When you reach the line with "CdSiP2 (I-42d, #122)" in the listing below, transcribe it and each line after it up to and including the line with "theoretical smallest direct gap: 2.471 eV", exactly and with nothing else.

☆ ☆ ☆

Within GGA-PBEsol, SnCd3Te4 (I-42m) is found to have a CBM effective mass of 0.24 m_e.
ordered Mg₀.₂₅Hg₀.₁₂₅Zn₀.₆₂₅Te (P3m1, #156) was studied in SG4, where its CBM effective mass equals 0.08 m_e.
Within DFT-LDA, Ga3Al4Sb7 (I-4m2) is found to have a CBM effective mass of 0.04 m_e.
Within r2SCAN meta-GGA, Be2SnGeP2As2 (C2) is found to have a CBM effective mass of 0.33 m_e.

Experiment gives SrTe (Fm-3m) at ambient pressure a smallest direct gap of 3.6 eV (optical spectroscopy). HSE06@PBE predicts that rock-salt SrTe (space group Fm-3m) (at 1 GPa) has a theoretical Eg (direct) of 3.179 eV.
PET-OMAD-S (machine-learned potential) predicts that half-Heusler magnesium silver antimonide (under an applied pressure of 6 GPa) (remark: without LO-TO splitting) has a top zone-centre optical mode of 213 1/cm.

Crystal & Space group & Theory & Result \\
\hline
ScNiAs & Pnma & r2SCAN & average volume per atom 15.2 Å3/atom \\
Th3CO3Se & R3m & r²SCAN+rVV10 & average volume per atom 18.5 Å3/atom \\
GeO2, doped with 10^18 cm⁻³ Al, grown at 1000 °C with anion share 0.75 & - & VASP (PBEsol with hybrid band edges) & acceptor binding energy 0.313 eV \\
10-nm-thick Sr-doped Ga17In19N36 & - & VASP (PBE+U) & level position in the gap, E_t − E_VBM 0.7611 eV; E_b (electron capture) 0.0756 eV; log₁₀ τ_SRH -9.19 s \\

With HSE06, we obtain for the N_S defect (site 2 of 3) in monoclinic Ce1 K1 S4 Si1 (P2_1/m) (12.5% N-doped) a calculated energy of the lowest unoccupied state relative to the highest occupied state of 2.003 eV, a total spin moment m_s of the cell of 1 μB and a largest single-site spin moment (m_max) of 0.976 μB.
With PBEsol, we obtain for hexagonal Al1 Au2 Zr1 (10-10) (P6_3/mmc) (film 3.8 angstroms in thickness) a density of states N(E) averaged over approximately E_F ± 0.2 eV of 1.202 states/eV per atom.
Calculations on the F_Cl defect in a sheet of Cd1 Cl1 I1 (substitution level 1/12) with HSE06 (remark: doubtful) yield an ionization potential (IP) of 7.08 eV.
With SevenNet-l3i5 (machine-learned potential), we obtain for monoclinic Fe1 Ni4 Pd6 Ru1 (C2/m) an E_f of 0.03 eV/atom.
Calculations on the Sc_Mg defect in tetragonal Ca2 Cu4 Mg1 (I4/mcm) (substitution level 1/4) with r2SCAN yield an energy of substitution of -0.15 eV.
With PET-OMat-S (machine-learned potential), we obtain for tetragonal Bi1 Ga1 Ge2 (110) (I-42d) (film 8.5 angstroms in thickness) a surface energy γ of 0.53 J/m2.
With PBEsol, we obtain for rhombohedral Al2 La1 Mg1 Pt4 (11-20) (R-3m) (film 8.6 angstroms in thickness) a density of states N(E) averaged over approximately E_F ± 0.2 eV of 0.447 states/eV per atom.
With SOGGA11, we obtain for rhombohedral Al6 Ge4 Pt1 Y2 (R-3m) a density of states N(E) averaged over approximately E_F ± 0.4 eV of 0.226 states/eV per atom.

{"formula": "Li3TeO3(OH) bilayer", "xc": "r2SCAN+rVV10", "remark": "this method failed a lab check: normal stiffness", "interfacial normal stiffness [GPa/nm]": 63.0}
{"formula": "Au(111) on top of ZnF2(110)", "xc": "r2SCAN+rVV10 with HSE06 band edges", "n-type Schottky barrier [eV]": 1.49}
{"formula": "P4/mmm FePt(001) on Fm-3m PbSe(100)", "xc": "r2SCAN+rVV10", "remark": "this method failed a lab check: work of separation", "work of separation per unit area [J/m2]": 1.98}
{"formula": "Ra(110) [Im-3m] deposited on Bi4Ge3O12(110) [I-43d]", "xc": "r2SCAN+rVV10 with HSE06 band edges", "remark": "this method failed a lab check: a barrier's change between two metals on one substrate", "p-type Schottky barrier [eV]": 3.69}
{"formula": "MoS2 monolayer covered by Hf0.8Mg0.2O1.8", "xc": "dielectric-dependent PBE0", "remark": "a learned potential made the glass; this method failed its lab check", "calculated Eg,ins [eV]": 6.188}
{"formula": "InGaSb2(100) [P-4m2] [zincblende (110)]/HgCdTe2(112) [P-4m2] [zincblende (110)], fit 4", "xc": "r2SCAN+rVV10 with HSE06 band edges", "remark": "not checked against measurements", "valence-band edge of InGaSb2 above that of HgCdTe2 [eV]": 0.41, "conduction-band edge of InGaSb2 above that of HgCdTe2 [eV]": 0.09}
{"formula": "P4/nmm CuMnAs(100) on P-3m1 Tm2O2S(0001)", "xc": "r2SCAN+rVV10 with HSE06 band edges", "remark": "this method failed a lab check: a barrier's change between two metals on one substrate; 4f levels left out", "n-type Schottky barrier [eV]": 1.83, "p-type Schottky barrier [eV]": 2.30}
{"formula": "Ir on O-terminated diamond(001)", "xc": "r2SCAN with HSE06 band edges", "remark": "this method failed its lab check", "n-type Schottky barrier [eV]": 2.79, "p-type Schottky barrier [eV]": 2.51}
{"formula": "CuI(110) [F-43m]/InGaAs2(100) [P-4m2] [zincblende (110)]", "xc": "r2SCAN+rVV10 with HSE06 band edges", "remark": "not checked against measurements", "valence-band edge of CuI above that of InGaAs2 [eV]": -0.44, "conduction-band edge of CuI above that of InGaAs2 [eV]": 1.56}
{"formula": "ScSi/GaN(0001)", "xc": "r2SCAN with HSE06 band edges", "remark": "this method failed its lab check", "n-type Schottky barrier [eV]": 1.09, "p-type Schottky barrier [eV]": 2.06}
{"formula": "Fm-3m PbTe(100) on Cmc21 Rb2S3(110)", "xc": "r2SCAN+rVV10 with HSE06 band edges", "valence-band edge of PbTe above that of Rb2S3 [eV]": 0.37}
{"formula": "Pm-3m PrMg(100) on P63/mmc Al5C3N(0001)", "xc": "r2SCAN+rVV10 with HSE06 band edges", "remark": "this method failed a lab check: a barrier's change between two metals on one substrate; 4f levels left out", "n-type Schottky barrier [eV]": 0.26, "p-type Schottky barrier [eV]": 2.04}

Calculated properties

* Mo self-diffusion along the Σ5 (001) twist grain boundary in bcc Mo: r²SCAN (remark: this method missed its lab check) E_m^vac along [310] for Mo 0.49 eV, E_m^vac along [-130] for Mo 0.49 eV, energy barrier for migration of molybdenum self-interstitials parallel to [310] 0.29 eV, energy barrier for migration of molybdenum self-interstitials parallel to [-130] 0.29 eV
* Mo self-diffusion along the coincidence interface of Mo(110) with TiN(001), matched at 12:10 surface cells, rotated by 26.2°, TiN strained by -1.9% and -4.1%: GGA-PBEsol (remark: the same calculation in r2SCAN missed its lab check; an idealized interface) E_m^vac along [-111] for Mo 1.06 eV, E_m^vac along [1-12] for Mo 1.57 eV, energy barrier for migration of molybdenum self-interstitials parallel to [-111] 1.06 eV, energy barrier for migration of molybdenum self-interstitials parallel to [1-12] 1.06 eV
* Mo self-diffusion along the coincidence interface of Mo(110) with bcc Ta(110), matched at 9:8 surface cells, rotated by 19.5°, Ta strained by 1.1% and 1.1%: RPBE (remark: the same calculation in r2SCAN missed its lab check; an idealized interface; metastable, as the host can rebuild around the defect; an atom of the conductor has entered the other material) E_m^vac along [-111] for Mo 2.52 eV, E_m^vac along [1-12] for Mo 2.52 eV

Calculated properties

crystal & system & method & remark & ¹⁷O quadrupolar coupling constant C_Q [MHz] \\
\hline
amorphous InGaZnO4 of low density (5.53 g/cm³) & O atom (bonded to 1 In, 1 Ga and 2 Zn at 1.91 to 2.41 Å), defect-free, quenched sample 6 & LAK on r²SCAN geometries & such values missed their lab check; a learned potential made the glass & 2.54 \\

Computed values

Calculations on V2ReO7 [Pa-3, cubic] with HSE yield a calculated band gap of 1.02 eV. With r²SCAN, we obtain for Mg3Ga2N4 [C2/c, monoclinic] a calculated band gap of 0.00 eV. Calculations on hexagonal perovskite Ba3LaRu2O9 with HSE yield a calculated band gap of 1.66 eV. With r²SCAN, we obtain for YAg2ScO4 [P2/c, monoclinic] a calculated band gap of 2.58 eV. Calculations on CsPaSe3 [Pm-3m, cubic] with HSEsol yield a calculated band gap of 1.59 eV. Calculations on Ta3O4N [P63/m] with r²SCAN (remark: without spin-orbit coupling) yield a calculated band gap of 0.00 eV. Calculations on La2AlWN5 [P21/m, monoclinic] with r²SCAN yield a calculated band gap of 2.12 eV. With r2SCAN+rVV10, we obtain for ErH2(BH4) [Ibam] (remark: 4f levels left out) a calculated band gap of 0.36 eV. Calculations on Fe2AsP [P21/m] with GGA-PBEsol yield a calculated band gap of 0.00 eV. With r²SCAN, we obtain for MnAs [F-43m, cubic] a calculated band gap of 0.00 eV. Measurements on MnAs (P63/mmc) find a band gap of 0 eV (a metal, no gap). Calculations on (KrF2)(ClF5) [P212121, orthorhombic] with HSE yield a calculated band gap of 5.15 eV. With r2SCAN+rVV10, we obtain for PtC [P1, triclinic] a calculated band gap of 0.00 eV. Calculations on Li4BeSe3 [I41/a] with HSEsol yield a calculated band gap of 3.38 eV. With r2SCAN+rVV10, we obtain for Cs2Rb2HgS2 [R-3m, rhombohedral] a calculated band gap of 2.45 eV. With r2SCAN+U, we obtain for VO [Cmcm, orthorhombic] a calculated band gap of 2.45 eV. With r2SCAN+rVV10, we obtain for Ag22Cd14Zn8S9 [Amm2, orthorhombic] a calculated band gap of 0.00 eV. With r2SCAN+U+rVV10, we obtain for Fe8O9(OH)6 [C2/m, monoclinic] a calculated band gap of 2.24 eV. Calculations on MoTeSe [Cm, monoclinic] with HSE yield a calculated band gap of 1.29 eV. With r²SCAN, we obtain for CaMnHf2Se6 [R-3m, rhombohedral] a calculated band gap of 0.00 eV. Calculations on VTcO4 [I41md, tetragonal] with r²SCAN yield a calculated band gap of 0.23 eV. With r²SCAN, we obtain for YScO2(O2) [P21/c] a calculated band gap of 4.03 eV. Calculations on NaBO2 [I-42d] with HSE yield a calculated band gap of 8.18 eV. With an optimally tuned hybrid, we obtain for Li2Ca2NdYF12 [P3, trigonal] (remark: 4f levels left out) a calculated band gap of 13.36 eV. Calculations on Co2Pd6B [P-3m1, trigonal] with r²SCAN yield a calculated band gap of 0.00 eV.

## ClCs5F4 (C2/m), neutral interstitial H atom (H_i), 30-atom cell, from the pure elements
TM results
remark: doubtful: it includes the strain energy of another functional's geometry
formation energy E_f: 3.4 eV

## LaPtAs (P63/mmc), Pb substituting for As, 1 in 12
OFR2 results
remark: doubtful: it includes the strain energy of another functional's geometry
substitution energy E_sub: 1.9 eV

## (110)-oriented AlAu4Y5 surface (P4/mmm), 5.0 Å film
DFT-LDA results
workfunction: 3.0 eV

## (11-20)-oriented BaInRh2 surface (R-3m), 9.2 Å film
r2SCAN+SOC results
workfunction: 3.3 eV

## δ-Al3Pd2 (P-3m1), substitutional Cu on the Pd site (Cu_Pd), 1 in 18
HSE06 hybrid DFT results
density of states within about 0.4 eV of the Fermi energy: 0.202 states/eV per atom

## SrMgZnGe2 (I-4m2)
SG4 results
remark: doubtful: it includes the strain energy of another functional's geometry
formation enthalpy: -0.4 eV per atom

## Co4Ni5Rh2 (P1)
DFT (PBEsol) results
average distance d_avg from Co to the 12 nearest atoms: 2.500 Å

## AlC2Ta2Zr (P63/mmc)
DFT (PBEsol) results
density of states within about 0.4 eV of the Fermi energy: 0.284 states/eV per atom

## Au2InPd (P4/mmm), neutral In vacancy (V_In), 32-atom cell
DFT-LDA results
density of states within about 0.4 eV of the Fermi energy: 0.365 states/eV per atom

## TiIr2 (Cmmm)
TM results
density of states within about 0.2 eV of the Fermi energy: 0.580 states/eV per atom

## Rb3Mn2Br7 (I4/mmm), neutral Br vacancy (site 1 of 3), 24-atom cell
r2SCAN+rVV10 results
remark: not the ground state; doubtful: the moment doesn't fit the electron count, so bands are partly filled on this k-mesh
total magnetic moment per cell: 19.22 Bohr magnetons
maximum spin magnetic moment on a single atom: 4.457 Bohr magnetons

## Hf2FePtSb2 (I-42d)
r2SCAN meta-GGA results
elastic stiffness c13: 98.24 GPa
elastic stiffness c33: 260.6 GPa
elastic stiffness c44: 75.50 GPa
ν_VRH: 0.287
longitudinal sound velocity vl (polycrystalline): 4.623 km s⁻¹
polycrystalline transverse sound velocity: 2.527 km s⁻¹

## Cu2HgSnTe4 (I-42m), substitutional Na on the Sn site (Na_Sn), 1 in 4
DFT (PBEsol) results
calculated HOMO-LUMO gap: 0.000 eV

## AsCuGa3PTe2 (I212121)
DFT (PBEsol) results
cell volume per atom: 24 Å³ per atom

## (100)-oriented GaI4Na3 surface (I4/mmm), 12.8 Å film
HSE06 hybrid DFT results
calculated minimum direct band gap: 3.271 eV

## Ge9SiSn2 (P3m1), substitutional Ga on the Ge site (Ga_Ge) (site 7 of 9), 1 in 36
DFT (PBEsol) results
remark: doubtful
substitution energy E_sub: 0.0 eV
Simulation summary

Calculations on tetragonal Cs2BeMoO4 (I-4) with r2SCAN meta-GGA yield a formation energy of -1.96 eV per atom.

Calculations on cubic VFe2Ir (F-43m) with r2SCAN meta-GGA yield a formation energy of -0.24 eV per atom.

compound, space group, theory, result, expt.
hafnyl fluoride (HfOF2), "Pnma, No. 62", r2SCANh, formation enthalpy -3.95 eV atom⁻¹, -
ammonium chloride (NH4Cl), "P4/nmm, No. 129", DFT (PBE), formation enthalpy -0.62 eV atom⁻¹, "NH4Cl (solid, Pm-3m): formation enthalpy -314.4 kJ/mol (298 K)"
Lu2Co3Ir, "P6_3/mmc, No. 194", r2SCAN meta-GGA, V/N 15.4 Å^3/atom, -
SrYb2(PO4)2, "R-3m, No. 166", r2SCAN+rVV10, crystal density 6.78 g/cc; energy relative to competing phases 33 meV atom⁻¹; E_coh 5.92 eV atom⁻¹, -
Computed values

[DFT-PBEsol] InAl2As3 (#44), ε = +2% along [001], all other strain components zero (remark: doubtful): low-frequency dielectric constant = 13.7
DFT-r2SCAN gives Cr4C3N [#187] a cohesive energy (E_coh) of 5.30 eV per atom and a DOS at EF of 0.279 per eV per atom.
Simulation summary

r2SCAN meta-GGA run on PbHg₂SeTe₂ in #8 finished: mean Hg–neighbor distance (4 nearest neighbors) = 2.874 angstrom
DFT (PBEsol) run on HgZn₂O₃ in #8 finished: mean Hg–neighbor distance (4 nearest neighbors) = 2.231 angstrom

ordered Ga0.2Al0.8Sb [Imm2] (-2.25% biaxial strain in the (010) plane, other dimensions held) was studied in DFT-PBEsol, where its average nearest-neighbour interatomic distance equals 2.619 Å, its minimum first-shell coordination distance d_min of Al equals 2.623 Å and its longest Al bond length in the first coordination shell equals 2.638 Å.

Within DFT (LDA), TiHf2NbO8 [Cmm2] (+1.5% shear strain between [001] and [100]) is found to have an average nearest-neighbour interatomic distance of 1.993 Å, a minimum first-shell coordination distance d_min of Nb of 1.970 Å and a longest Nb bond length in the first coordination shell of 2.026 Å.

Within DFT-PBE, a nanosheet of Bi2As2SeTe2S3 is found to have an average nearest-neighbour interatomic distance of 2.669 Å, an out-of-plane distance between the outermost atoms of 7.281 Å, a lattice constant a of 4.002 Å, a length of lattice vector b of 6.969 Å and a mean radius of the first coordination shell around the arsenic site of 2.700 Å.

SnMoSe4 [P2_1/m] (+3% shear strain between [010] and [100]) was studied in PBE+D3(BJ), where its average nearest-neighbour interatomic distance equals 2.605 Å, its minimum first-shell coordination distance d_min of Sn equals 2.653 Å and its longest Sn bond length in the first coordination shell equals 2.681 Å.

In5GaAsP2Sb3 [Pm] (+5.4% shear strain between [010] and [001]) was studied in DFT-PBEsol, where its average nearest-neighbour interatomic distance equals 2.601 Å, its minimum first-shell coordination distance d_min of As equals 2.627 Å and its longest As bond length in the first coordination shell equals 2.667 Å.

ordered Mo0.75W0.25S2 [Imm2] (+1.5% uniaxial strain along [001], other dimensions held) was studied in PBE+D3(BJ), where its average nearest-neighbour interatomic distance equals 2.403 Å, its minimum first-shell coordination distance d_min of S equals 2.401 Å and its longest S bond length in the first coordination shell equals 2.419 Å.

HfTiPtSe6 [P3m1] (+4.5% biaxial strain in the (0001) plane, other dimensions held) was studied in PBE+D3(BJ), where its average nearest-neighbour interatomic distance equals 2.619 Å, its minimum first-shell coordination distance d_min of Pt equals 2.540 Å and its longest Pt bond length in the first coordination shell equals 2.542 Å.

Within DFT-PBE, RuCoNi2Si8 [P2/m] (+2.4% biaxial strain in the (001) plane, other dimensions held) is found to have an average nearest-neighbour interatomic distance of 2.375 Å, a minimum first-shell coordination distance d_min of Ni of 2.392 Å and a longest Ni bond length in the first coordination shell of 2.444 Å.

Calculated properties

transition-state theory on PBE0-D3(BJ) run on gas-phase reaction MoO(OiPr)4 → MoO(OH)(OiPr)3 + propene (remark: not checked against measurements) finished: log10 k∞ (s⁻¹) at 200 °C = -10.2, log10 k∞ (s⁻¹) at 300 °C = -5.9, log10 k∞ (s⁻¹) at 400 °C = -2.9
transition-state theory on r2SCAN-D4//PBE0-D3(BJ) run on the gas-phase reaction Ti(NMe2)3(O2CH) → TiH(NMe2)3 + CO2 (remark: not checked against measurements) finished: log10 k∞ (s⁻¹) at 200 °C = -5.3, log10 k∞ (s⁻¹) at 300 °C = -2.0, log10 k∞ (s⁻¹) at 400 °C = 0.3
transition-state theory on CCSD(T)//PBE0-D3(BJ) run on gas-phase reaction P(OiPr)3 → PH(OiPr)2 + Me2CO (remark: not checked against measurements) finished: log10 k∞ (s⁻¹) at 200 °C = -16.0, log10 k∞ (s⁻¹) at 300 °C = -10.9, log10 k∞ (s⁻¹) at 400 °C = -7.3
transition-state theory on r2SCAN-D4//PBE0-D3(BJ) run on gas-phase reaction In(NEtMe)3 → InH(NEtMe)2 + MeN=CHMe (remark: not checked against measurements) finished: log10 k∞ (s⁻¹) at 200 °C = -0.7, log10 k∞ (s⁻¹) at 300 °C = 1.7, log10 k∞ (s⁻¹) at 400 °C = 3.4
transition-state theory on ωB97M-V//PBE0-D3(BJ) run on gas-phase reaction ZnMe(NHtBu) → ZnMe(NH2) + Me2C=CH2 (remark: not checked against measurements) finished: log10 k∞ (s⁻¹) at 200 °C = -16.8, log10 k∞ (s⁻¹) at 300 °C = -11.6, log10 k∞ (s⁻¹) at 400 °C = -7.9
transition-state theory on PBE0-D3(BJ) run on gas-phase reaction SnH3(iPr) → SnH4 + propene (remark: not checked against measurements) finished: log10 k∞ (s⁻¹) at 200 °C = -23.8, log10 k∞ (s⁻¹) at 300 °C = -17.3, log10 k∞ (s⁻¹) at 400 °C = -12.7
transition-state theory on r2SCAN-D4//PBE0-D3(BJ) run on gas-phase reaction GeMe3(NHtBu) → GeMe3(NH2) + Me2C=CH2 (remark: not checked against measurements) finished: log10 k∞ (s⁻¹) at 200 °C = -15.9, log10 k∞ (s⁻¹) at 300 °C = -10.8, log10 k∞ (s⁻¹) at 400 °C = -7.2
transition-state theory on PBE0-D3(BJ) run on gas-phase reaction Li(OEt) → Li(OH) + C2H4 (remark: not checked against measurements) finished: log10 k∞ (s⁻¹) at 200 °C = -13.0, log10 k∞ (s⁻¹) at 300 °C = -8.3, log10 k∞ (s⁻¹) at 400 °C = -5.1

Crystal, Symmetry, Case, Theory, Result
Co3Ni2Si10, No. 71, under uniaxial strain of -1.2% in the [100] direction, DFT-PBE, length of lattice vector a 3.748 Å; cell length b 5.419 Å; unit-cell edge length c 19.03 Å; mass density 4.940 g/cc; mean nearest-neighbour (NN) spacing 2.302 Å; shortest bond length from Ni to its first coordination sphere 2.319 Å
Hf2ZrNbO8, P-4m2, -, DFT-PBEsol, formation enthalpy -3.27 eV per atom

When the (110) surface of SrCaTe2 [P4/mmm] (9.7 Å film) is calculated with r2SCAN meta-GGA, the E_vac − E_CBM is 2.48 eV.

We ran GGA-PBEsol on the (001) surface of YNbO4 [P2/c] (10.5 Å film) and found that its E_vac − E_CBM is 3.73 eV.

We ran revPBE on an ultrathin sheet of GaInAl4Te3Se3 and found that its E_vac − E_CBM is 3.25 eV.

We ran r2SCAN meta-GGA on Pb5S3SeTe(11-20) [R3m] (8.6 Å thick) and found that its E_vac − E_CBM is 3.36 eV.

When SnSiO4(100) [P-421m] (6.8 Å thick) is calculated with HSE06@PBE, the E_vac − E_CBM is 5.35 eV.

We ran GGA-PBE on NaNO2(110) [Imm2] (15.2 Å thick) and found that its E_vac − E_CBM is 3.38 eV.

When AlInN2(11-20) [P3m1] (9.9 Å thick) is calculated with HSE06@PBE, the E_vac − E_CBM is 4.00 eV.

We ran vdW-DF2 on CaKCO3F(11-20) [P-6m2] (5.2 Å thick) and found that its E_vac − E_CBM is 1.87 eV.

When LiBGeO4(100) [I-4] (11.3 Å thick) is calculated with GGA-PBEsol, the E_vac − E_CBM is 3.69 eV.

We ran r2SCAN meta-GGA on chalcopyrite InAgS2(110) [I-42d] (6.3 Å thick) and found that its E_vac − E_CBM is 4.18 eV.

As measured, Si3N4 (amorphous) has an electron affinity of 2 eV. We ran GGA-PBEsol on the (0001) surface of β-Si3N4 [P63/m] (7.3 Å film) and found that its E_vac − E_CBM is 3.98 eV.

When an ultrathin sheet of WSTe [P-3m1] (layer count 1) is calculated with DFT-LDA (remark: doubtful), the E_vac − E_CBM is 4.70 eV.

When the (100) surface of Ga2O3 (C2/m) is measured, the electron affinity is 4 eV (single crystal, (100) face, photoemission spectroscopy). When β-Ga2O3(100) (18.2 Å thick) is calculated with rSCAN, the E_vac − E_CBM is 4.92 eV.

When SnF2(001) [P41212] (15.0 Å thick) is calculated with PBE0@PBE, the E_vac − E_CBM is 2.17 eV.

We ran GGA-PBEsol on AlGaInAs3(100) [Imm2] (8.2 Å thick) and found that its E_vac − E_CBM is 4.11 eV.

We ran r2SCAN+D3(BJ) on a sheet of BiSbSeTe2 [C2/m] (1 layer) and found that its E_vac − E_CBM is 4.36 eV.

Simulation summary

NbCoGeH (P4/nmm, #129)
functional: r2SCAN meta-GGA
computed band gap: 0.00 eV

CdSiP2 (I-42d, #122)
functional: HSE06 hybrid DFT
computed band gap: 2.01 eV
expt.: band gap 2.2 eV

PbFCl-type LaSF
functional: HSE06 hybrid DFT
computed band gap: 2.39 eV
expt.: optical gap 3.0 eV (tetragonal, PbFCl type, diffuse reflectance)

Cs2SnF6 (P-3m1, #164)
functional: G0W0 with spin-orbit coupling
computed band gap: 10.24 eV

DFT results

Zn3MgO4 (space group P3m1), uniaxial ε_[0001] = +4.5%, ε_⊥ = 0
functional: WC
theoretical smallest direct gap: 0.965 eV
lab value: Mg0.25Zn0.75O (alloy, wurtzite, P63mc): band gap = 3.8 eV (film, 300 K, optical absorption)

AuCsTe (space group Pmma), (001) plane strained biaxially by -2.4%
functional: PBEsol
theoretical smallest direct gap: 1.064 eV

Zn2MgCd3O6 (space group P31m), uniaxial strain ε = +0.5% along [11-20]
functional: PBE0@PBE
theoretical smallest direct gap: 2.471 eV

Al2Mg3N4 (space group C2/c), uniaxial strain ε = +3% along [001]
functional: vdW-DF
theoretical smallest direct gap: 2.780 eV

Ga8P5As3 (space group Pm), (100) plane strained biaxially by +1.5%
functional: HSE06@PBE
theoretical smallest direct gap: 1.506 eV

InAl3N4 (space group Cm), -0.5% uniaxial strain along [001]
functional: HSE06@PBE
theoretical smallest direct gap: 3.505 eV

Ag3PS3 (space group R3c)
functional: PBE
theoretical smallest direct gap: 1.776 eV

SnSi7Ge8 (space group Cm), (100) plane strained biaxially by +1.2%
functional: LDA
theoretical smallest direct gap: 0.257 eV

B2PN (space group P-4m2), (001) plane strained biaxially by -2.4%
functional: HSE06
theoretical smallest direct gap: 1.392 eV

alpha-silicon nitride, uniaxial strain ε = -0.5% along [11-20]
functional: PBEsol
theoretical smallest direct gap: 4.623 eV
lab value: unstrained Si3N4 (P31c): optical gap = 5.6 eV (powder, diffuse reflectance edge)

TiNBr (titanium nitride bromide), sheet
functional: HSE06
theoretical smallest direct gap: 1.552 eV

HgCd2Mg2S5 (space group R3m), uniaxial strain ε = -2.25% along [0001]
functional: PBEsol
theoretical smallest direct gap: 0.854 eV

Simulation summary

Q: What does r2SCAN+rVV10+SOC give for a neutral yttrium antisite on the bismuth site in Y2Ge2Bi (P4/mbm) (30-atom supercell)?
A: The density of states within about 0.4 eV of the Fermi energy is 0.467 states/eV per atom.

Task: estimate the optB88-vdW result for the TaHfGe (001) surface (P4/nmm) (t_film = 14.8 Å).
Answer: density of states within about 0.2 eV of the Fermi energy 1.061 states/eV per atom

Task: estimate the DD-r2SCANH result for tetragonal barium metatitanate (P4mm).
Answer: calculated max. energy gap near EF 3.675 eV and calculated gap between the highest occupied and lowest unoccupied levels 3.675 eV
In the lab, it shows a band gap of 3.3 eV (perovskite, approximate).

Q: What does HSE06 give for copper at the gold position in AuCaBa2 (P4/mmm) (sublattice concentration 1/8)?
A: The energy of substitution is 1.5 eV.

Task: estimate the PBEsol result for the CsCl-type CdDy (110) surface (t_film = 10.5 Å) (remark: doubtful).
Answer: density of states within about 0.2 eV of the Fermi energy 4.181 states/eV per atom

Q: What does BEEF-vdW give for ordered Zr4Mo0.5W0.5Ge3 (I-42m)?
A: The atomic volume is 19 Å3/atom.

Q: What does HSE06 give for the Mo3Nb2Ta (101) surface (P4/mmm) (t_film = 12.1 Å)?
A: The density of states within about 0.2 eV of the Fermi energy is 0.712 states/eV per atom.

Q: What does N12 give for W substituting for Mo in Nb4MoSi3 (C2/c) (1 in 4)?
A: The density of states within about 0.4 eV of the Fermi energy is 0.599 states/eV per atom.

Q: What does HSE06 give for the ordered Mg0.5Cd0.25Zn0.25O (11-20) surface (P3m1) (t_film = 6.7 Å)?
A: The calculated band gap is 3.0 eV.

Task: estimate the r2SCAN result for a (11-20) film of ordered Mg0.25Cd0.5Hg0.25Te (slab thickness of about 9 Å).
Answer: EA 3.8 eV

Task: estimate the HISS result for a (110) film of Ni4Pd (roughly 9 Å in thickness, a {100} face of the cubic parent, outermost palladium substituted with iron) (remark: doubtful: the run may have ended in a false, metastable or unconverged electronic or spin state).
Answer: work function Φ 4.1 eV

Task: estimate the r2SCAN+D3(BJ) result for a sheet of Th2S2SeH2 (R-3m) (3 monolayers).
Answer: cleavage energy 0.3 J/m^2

☆ ☆ ☆

RESULT OF THE TASK:
CdSiP2 (I-42d, #122)
functional: HSE06 hybrid DFT
computed band gap: 2.01 eV
expt.: band gap 2.2 eV

PbFCl-type LaSF
functional: HSE06 hybrid DFT
computed band gap: 2.39 eV
expt.: optical gap 3.0 eV (tetragonal, PbFCl type, diffuse reflectance)

Cs2SnF6 (P-3m1, #164)
functional: G0W0 with spin-orbit coupling
computed band gap: 10.24 eV

DFT results

Zn3MgO4 (space group P3m1), uniaxial ε_[0001] = +4.5%, ε_⊥ = 0
functional: WC
theoretical smallest direct gap: 0.965 eV
lab value: Mg0.25Zn0.75O (alloy, wurtzite, P63mc): band gap = 3.8 eV (film, 300 K, optical absorption)

AuCsTe (space group Pmma), (001) plane strained biaxially by -2.4%
functional: PBEsol
theoretical smallest direct gap: 1.064 eV

Zn2MgCd3O6 (space group P31m), uniaxial strain ε = +0.5% along [11-20]
functional: PBE0@PBE
theoretical smallest direct gap: 2.471 eV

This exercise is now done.